For a year, Hayden paid for basic flying lessons in Charlotte. She started military training at Avenger Field in Sweetwater, Texas in spring 1944.

The women received $150 a month during training, then $250 a month on duty, the same as men.

“But they didn’t pay our way out there,” Hayden said.

She flew many of the Army Air Force’s planes, but her tour was short, ending unceremoniously that night in December 1944.

“The war was slowing down then, there were enough male pilots, so they told us to go home,” she said.

“I wish I could have had more of an opportunity to do the flying, but they threw us out. We got no discharge. They didn’t give us anything. We had to battle Congress [for veterans’ benefits],” she said.

They won the right of discharge and military benefits in 1977.

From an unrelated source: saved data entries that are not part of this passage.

Computed values

When La₅Ga₄ (C2/m, monoclinic) is calculated with r2SCAN meta-GGA, the unscreened free-carrier plasma energy ħω_p is 1.96 eV, the lowest of the three principal unscreened plasma energies is 1.53 eV, the energy of the lowest plasmon mode is 12.23 eV, the −Re(ε)/Im(ε) at a wavelength of 633 nm is 0.15, the percentage of solar radiation absorbed by an opaque slab is 41 % and the VLT (10 nm film) is 23 %.
When La₂PtP (R3̄m, rhombohedral) is calculated with r²SCAN+rVV10, the unscreened free-carrier plasma energy ħω_p is 3.53 eV, the lowest of the three principal unscreened plasma energies is 3.21 eV, the energy of the lowest plasmon mode is 1.39 eV, the extent of the optically clear region above the plasmon energy is 0.00 eV, the percentage of solar radiation absorbed by an opaque slab is 59 % and the VLT (10 nm film) is 36 %.
When Ba₂Pt₂In (C2/c, monoclinic) is calculated with r2SCAN meta-GGA, the unscreened free-carrier plasma energy ħω_p is 1.95 eV, the lowest of the three principal unscreened plasma energies is 1.58 eV, the −Re(ε)/Im(ε) at a wavelength of 633 nm is 0.19, the percentage of solar radiation absorbed by an opaque slab is 47 %, the VLT (10 nm film) is 35 % and the interband ε_2 averaged over 800–2500 nm is 33.
We ran r2SCAN meta-GGA on Ta₃Mo (Cmmm, orthorhombic) and found that its unscreened free-carrier plasma energy ħω_p is 7.10 eV, its lowest of the three principal unscreened plasma energies is 6.45 eV, its energy of the lowest plasmon mode is 22.83 eV, its −Re(ε)/Im(ε) at a wavelength of 633 nm is 0.13, its percentage of solar radiation absorbed by an opaque slab is 35 % and its VLT (10 nm film) is 27 %.
When YIrBi (F-43m) is calculated with r²SCAN+rVV10, the unscreened free-carrier plasma energy ħω_p is 4.22 eV, the energy of the lowest plasmon mode is 1.38 eV, the extent of the optically clear region above the plasmon energy is 0.00 eV, the percentage of solar radiation absorbed by an opaque slab is 56 %, the VLT (10 nm film) is 38 % and the interband ε_2 averaged over 800–2500 nm is 10.
We ran r2SCAN meta-GGA on Ir₂InSi₂ (I4/mmm, tetragonal) and found that its unscreened free-carrier plasma energy ħω_p is 5.36 eV, its lowest of the three principal unscreened plasma energies is 3.48 eV, its energy of the lowest plasmon mode is 18.89 eV, its percentage of solar radiation absorbed by an opaque slab is 43 %, its VLT (10 nm film) is 37 % and its width of the photon-energy range with hyperbolic dispersion is 0.00 eV.
When Sc6Ni2Cu (Immm) is calculated with r2SCAN meta-GGA, the unscreened free-carrier plasma energy ħω_p is 1.61 eV, the lowest of the three principal unscreened plasma energies is 1.49 eV, the energy of the lowest plasmon mode is 13.17 eV, the −Re(ε)/Im(ε) at a wavelength of 633 nm is 0.15, the percentage of solar radiation absorbed by an opaque slab is 42 % and the VLT (10 nm film) is 28 %.
We ran r2SCAN meta-GGA on Au₈GaSb₂ (C2/m, monoclinic) and found that its unscreened free-carrier plasma energy ħω_p is 4.97 eV, its lowest of the three principal unscreened plasma energies is 4.41 eV, its energy of the lowest plasmon mode is 10.67 eV, its −Re(ε)/Im(ε) at a wavelength of 633 nm is 0.71, its percentage of solar radiation absorbed by an opaque slab is 29 % and its VLT (10 nm film) is 22 %.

After the war, Hayden received a commission in the Air Force Reserve. Called to active service in 1949, she became a recruiter for two years during Korea.

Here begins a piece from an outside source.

First-principles data

Within LDA, monoclinic Zn<sub>2</sub>MgO<sub>3</sub> (Cm, monoclinic) (biaxial ε<sub>∥</sub> = +1.6%, (001) plane) is found to have a half-trace of the in-plane stress tensor (compression negative) of 3.247 GPa. monoclinic Sn<sub>2</sub>Sb<sub>2</sub>Se<sub>5</sub> (Cm, monoclinic) (biaxial ε<sub>∥</sub> = +1.6%, (001) plane) was studied in PBEsol, where its half-trace of the in-plane stress tensor (compression negative) equals 1.464 GPa. Within GFN1-xTB (tight binding), rhombohedral Ga<sub>3</sub>InO<sub>6</sub> (R3, rhombohedral) (biaxial ε<sub>∥</sub> = +1.2%, (0001) plane) is found to have a half-trace of the in-plane stress tensor (compression negative) of 3.061 GPa. Hf3ZrO8 (Pmm2) (+3% biaxial strain in the (010) plane, other dimensions held) was studied in PBEsol, where its half-trace of the in-plane stress tensor (compression negative) equals 10.12 GPa. Within PBE, beta-germanium telluride (biaxial ε<sub>∥</sub> = +1.5%, (001) plane) is found to have a half-trace of the in-plane stress tensor (compression negative) of 1.964 GPa. pyrochlore lanthanum dititanate (+3% biaxial strain in (110), no Poisson relaxation) was studied in r2SCAN, where its half-trace of the in-plane stress tensor (compression negative) equals 11.38 GPa. Within r2SCAN, Ba2SrHfTi2O9 (Cmmm) (+2% biaxial strain in the (001) plane) is found to have a half-trace of the in-plane stress tensor (compression negative) of 6.655 GPa. monoclinic Ge<sub>4</sub>STe<sub>3</sub> (Pm, monoclinic) (biaxial ε<sub>∥</sub> = +4.5%, (010) plane) was studied in LDA, where its half-trace of the in-plane stress tensor (compression negative) equals 2.422 GPa.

“We never read a word about the WASPs. We were ignored,” she said.

Civilian life took Hayden into flight training, management of a private aviation facility in Charlotte and flying as a representative of Navion aircraft.

She has served continuously with the WASPs’ organization and is the nation’s expert in helping WASP families through the obscure discharge procedure.

“I am proud of my service as veterans’ affairs person for our WASPs. I’m the only one in [our] organization who has been doing this work. If it’s a family or a Congressman, they are going to end up with me,” she said.

Hayden has lived in Massachusetts for more than 50 years, but is often told she still sounds from North Carolina.